The Digital Due Process Coalition, of which OTI is a member, has long called for Congress to end this arbitrary loophole. The House of Representatives has answered that call twice by unanimously passing the Email Privacy Act, which would eliminate ECPA’s “180-day” rule and require the government to obtain a warrant before collecting communications contents, irrespective of when they were created. The bill would codify privacy protections that are already supported by judicial precedent in U.S. v. Warshak, where the Sixth Circuit Court of Appeals held that the Fourth Amendment warrant requirement applies to all online communications contents. The Supreme Court also recently cited this case approvingly in its ruling in Carpenter v. U.S.

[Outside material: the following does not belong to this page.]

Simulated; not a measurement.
{"formula": "Ca4P6O19", "space_group": "P-1", "property": "point defect", "of": {"defect": "C on O's site", "site": ["O", "2i", 0.3902, 0.7255, 0.7181]}, "method": {"name": "r²SCAN supercell at one k-point, searched from several starting structures in PBEsol, corrected for its size, and set against HSE06's band edges", "program": "VASP 6.6.1, with our DFT code for the band edges and the permittivity, and pydefect 0.10.1 for the correction", "known_error": "Twenty-four acceptors' levels were 0.26 eV from measured ones on average, and mostly too deep; formation energies were 0.5 eV off for Schottky and Frenkel pairs, nearly all in halides, and a like calculation of neutral oxygen vacancies was 0.8 eV off."}, "notes": ["Charges from +2 to −2 were calculated, in a supercell of 116 atoms whose images lie 11.3 Å apart. There, at one mean-value k-point, away from Γ, VASP relaxed 20 defect structures with PBEsol, and then, with r²SCAN, the best at each charge that the defect held. A relaxation stops, often at its first step in the second functional, once it is predicted to gain under 4 meV more in the first or 8 meV in the second, and that gain is counted. One that runs out of steps may have up to 50 meV left. The size correction (after Kumagai and Oba) uses a static permittivity of 6.1 to 10.7 by axis. Of three sites it is on the one that is lowest at a charge of −2, by 3.37 and 4.20 eV in PBEsol. Its other charges were started only there, and on another site its levels may differ. Of the 19 sites that O has, only three were calculated.", "Each charge's spin was chosen at a k-point that splits degenerate levels, and in PBEsol unless another came close there, so a higher one may be the true one. Only the nearest neighbours are listed, so longer bonds may be left out. HSE06 often makes so wide a gap too narrow, by a few tenths of an eV or, in the widest, by over 2 eV, so levels may lie further from one edge or both than is given, and one just inside the true gap may be missed. The edges' error also passes into the formation energies of charged states, and of those with a shallow or localised carrier.", "The remaining notes are on the crystal's structure and ground state.", "The gap in r²SCAN is typically 20 to 30% too narrow, by our tests."], "caution": "Some of these results are doubtful; see the notes after them.", "structure": {"cell": {"a": 6.872, "b": 9.173, "c": 12.82, "alpha": 109.59, "beta": 99.91, "gamma": 91.63}, "sites": [["Ca", "2i", 0.0264, 0.1837, 0.1478], ["Ca", "2i", 0.0986, 0.6484, 0.3338], ["Ca", "2i", 0.1878, 0.0094, 0.6348], ["Ca", "2i", 0.3537, 0.8716, 0.1223], ["P", "2i", 0.125, 0.1875, 0.88], ["P", "2i", 0.2049, 0.6307, 0.6212], ["P", "2i", 0.2728, 0.0526, 0.3754], ["P", "2i", 0.2857, 0.4621, 0.0923], ["P", "2i", 0.3733, 0.3314, 0.5833], ["P", "2i", 0.465, 0.759, 0.8496], ["O", "2i", 0.0023, 0.1172, 0.9436], ["O", "2i", 0.0061, 0.7753, 0.2126], ["O", "2i", 0.0496, 0.5941, 0.6795], ["O", "2i", 0.1113, 0.0958, 0.2973], ["O", "2i", 0.1286, 0.4324, 0.1523], ["O", "2i", 0.1601, 0.7245, 0.5462], ["O", "2i", 0.1792, 0.9681, 0.4417], ["O", "2i", 0.2197, 0.2677, 0.6307], ["O", "2i", 0.2404, 0.35, 0.9652], ["O", "2i", 0.2891, 0.0892, 0.8369], ["O", "2i", 0.2887, 0.477, 0.5504], ["O", "2i", 0.3066, 0.8138, 0.9163], ["O", "2i", 0.3355, 0.6204, 0.0943], ["O", "2i", 0.3502, 0.1336, 0.1202], ["O", "2i", 0.3892, 0.2156, 0.4635], ["O", "2i", 0.3902, 0.7255, 0.7181], ["O", "2i", 0.4241, 0.6185, 0.3492], ["O", "2i", 0.4378, 0.9725, 0.3201], ["O", "2i", 0.4901, 0.4047, 0.1422]], "relaxed_in": "r²SCAN", "starting_structure": "a calculated one from the Materials Project"}, "values": {"host_band_gap_eV": 7.43, "stable_charges": [2, 1, 0, -1, -2], "transition_levels": [{"charges": "+2/+1", "above_valence_band_eV": 2.25, "below_conduction_band_eV": 5.18}, {"charges": "+1/0", "above_valence_band_eV": 2.64, "below_conduction_band_eV": 4.8}, {"charges": "0/-1", "above_valence_band_eV": 2.98, "below_conduction_band_eV": 4.46}, {"charges": "-1/-2", "above_valence_band_eV": 4.5, "below_conduction_band_eV": 2.93}], "formation_energy_with_fermi_level_at_valence_band_top_eV": {"+2": -1.06, "+1": 1.19, "0": 3.82, "-1": 6.8, "-2": 11.3}, "formation_energy_with_fermi_level_in_mid_gap_eV": 3.08, "growth_for_these_energies": {"favours_the_defect": "most", "chemical_potentials_from_elements_at_0_K_eV": {"C": 0.0, "O": -3.19}, "in_equilibrium_with": ["elemental C", "elemental P", "solid Ca₂P₂O₇", "solid CaP₂O₆"]}, "unpaired_electrons": {"+2": 0, "+1": 1, "0": 2, "-1": 1, "-2": 0}, "capture_of_a_carrier": {"charge_before": 0, "captures": "electron", "zero_phonon_line_eV": 4.46, "relaxation_energy_eV": 1.66, "mean_phonon_energy_meV": 82, "huang_rhys_factor": null, "classical_barrier_to_nonradiative_capture_eV": 1.18, "emission_peak_if_radiative_eV": 2.8, "emission_width_at_300_K_eV": 0.9}}, "ground_state": {"method": "r²SCAN", "program": "our DFT code", "energy_above_hull_meV_per_atom": 1, "magnetic_order": "none"}, "notes_on_the_results": {"notes": ["Aligned by the mean electrostatic potential, HSE06's valence-band top lies 0.83 eV below r²SCAN's, and its conduction-band bottom 0.35 eV above r²SCAN's, whose gap is 6.26 eV with the supercell's settings. Unless it is said below, a deep level stays put while those edges move, so its depth changes by that edge's shift.", "At a charge of −2, it has 2 P at 1.64 Å, where O had 2 P at 1.60 Å, and lies 0.6 Å off the site. At a charge of −1, with one unpaired electron and 65% of the atoms' spin on one C, it has 2 P at 1.69 Å, where O had 2 P at 1.60 Å, and lies 0.5 Å off the site. At a charge of 0, with two unpaired electrons and 71% of the atoms' spin on one C, it has 2 P at 1.73 Å, where O had 2 P at 1.60 Å. At a charge of +1, with one unpaired electron and 84% of the atoms' spin on one C and one O, it has 1 O at 1.32 Å and 2 P at 1.76 Å, where O had 2 P at 1.60 Å, and lies 0.7 Å off the site, and 2 P atoms have moved 1.1 Å off their sites. At a charge of +2, it has 1 O at 1.23 Å, where O had 2 P at 1.60 Å (of which 2 P are now 1.85 Å away), and lies 0.7 Å off the site, and 2 P atoms have moved 1.0 to 1.2 Å off their sites.", "At a charge of 0 the defect can capture an electron from the conduction-band bottom, which frees 4.46 eV. The atoms then move, by 4.7 amu^½ Å in mass-weighted distance, and give 1.66 eV to phonons, so the emission peaks at 2.80 eV. Of that relaxation, 0.44 eV is the correction for the cell's size, mostly for the ions' polarisation beyond it. The motion and its forces are only those within the cell. By the forces that set off that motion, the phonons' mean energy is 82 meV, and so the Huang–Rhys factor is 20. That makes the band 0.87 eV wide at half its height in the cold, and 0.90 eV at 300 K. The two states' parabolas cross 1.2 eV up, which is the classical barrier to capture without light. Any error in HSE06's gap passes into these energies. Stiff modes rule the phonons' mean energy, and far softer ones the atoms' motion, so that Huang–Rhys factor can't be trusted. The electron is taken from its band's edge, though by this method it first traps itself in this crystal, by 2.26 eV, which would lower the zero-phonon line by as much. In our tests in GaN, this method's emission peaks were 0.15 to 0.9 eV too low.", "O₂ is taken as no richer than at 1000 K and 1 bar, and all else is at 0 K. With the Fermi level less than 0.53 eV above the valence-band top, or less than 1.79 eV below the conduction-band bottom, its energy is below zero, so it would form until it had pushed the Fermi level back."]}, "run_times": {"this_property": ["Our DFT code, r²SCAN single point (58 atoms, 18 k-points): 13 s on 16 vCPUs (AMD EPYC).", "Our DFT code, HSE06 single point with band energies (58 atoms, 12 k-points, bands at 1 k-point): 4.4 min on 32 vCPUs (AMD EPYC).", "Our DFT code, r²SCAN single point with band energies (58 atoms, 36 k-points, bands at 4 k-points): 26 s on 16 vCPUs (AMD EPYC).", "Our DFT code, r²SCAN DFPT Γ-point phonons, permittivity and Born charges with their ground state (58 atoms, 18 k-points, further k-points of its own for the field's response): 5.6 min on 16 vCPUs (AMD EPYC).", "pydefect, finite-size charge corrections, 22 runs: 2 to 3 s each on 4 vCPUs (AMD EPYC), summing to 51 s.", "Its runs, timed or not, include those on the perfect crystal, and any on an element, but not those behind its hull of competing phases."]}}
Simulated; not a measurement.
{"formula": "IrZnSn4", "space_group": "C2/m", "property": "Mössbauer parameters", "of": {"nucleus": "119Sn"}, "method": {"name": "r²SCAN", "program": "dft", "known_error": "In our tests its isomer shifts missed 27 measured ones by 0.12 mm/s on average, and its splittings were typically a quarter off, and too large for tin(II)."}, "notes": ["The parameters are for atoms at rest. Velocities are for the γ ray of 23.87 keV. The splitting has the sign of eQVzz, for the excited level's tabulated quadrupole moment Q of −132 mb (Stone, IAEA, INDC(NDS)-0833, 2021). A site's number counts its element's sites in the structure's order.", "The isomer shift is against CaSnO₃ or SnO₂, from the density at the nucleus by a straight line that is fitted to the measured shifts of 27 sites. How well it ranks similar crystals hasn't been tested.", "Spin–orbit coupling is left out, which can move the gradients at and beside Ir and Sn. In our tests it moved some heavy elements' by next to nothing, and Bi's in Bi₂Se₃ by over half.", "Where the asymmetry is near 1, the signs and Vzz's axis say little.", "The remaining notes are on the crystal's structure and ground state.", "r²SCAN puts grey tin, the reference for Sn, about 0.1 eV per atom too far below white tin, the metal (against the real difference in Mehl et al., arXiv:2010.07168). So a metal's formation energy can be about 0.1 eV too high for each Sn atom, as our fit to measured intermetallics also finds, with a wide scatter. That changes its energy above the hull only where elemental Sn is a competing phase."], "structure": {"cell": {"a": 9.598, "b": 9.554, "c": 7.092, "beta": 127.31}, "sites": [["Ir", "4g", 0, 0.2471, 0], ["Zn", "4f", 0.25, 0.25, 0.5], ["Sn", "4i", 0.0059, 0, 0.2243], ["Sn", "4i", 0.3017, 0, 0.7655], ["Sn", "8j", 0.1404, 0.3436, 0.772]], "relaxed_in": "r²SCAN", "starting_structure": "a calculated one from the Alexandria database"}, "values": {"sites": {"Sn1": {"isomer_shift_mm_per_s": 2.29, "quadrupole_splitting_mm_per_s": -0.47, "Vzz_1e21_V_per_m2": 5.42, "asymmetry": 0.55, "Vzz_axis": "at 79° to its shortest bond (to Ir)"}, "Sn2": {"isomer_shift_mm_per_s": 2.36, "quadrupole_splitting_mm_per_s": 0.19, "Vzz_1e21_V_per_m2": 2.0, "asymmetry": 0.98}, "Sn3": {"isomer_shift_mm_per_s": 2.33, "quadrupole_splitting_mm_per_s": 0.58, "Vzz_1e21_V_per_m2": -6.41, "asymmetry": 0.78, "Vzz_axis": "towards a neighbouring Ir"}}, "mean_isomer_shift_mm_per_s": 2.33}, "ground_state": {"method": "r²SCAN", "program": "dft", "energy_above_hull_meV_per_atom": 144, "magnetic_order": "none"}, "notes_on_the_results": {"notes": ["At Sn2, a coarser mesh of k-points changes the quadrupole splitting by 0.02 mm/s.", "At Sn2 the asymmetry is so near 1 that the quadrupole splitting and Vzz have no sign.", "By Löwdin's projections, Sn1's valence shell holds 1.55 s and 2.60 p electrons, of which the p orbital along the axis of Vzz holds 0.83 electrons, and the two across it 0.88 each on average; Sn2's valence shell holds 1.59 s and 2.67 p electrons, of which the p orbital along the axis of Vzz holds 0.96 electrons, and the two across it 0.85 each on average; Sn3's valence shell holds 1.57 s and 2.63 p electrons, of which the p orbital along the axis of Vzz holds 0.95 electrons, and the two across it 0.84 each on average. These counts move charge from anions to cations, so they compare only between sites with like neighbours, and to about 0.03 electron. In our tests an imbalance of under 0.2 electron followed the gradient poorly. In a few test crystals an s electron was worth about +3.6 mm/s of shift, and a p electron −0.4."]}, "run_times": {"this_property": ["r²SCAN single point with electric field gradients, 2 runs (12 atoms): 12 s (360 k-points) and 26 s (810 k-points) on 16 vCPUs (AMD EPYC).", "r²SCAN single point (12 atoms, 360 k-points): 20 s on 16 vCPUs (AMD EPYC).", "Together these used 15 vCPU-minutes."]}}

After Warshak, the Department of Justice began enforcing the warrant requirement across the country as a matter of policy (even though the law did not require it). But that policy could change for regions outside the Sixth Circuit. A law, on the other hand, must be followed, which is why it is still critical that Congress amend ECPA to close the exception to the warrant-for-content rule. The House bill does not address every privacy concern with this outdated law. For one, it does not include a requirement that the customer be notified when a warrant is served for their online communications. However, as the coalition letter states, the bill “represents a carefully negotiated compromise which preserves existing exceptions to the warrant requirement, provides a new ability for civil agencies to obtain access to previously public commercial content, and maintains the government’s ability to preserve records and obtain emails from employees of corporations.”
Yet there are still roadblocks in the Act’s way. Past iterations of the Email Privacy Act have been doomed by “poison pill” amendments, such as unnecessary new emergency and civil agency exceptions, and an expansion to the national security letter (NSL) statute. The NSL amendment would have expanded that authority to encompass electronic communications transactional records (ECTRs), which can reveal everything from an individual’s physical location and daily routine to their browsing history and personal contacts. With this amendment, the FBI would be allowed to force service providers to turn over these highly revealing data about their users without any judicial oversight.
Poison pill amendments would defeat the Email Privacy Act’s very purpose by turning a bill that should protect Americans’ privacy into one that threatens it. That is why it is crucial that the Email Privacy Act be attached in an unamended form to the NDAA, which is considered a must-pass bill. Given the obstacles looming in the Senate, it may be the only way to ensure that this essential piece of legislation finally becomes law.